Her question was a good one. Given the exposure that Hanukkah receives in American culture, one would think that Hanukkah is more important than other Jewish holidays, or at least, as important. We take off the first days of Pesah, Sukkot, and Shavuot and not take off the first day of Hanukkah?
I explained to her that Hanukkah is actually a fairly minor holiday and until modern commercial America ran with it, it was not that big a deal.
Jews have been fairly ambivalent about Hanukkah. Out of the 2100 pages in the Talmud, there is only one page that mentions Hanukkah. Second, while there are many books in the Tanakh, the Hebrew Bible, the Book of Maccabees did not make the cut.
(Why? Read a future blog!)
Seeking to infuse a religious component into the holiday, the rabbis weave the narrative of the miracle of the oil into the military story in the Talmud. But at its core, it is a simple holiday where we light a menorah and sing Hallel and read Torah each morning.
So we are left with ambivalence about this holiday, especially given how it is observed in America.
As Jews living in America, we are confronted with an enormous holiday season and a Christmas that is overdone (speak to my Christian colleagues about that. So, Hanukkah becomes writ large.
For more about this ambivalence, read this New York Times op-ed that appeared yesterday.
For myself, I try to and not get too carried away. (Though I can understand the need to get carried away in certain situation, see this piece, written by Gila Silverman, who grew up at Temple Emunah. She writes about creating a elaborate display to parallel Christmas displays where she lives in the Southwest.)
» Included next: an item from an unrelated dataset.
DFT results

- In3Ga2B2P7 (R3m, #160): DFT-PBEsol elastic tensor component C44 41.22 GPa, Hill-averaged Poisson ratio 0.290, empirically estimated Vickers hardness 6.087 GPa, polycrystalline longitudinal sound velocity 5.605 km/s, transverse sound velocity vt of the polycrystalline aggregate 3.049 km/s, elastic-constant Debye temperature TD 374.6 K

My approach is to try to get home as close to dusk as possible. That way, Hanukkah candles are lit while folks are driving home and can see our candles in our windows as they pass by. We spend a few minutes lighting the Hanukkiyot (usually one per person; my three-year-old loves this great honor – real fire!). We recite the blessings and sing the traditional songs, then continue on to other activities including our regularly scheduled ones.
Gifts are fine, but not central to the experience. Sometimes I will buy a Hanukkah book or a Jewish book for my own children so that they can dig deeper into the Hanukkah experience.
I hope to offer some new Hanukkah insights as we move through the festival, but for now – Happy Festival of Lights.
May the lights of the Hanukkiyah, of the Hanukkah menorah, bring joy and light into the world, reminding us that God’s presence is found in all moments, even a minor holiday like Hanukkah!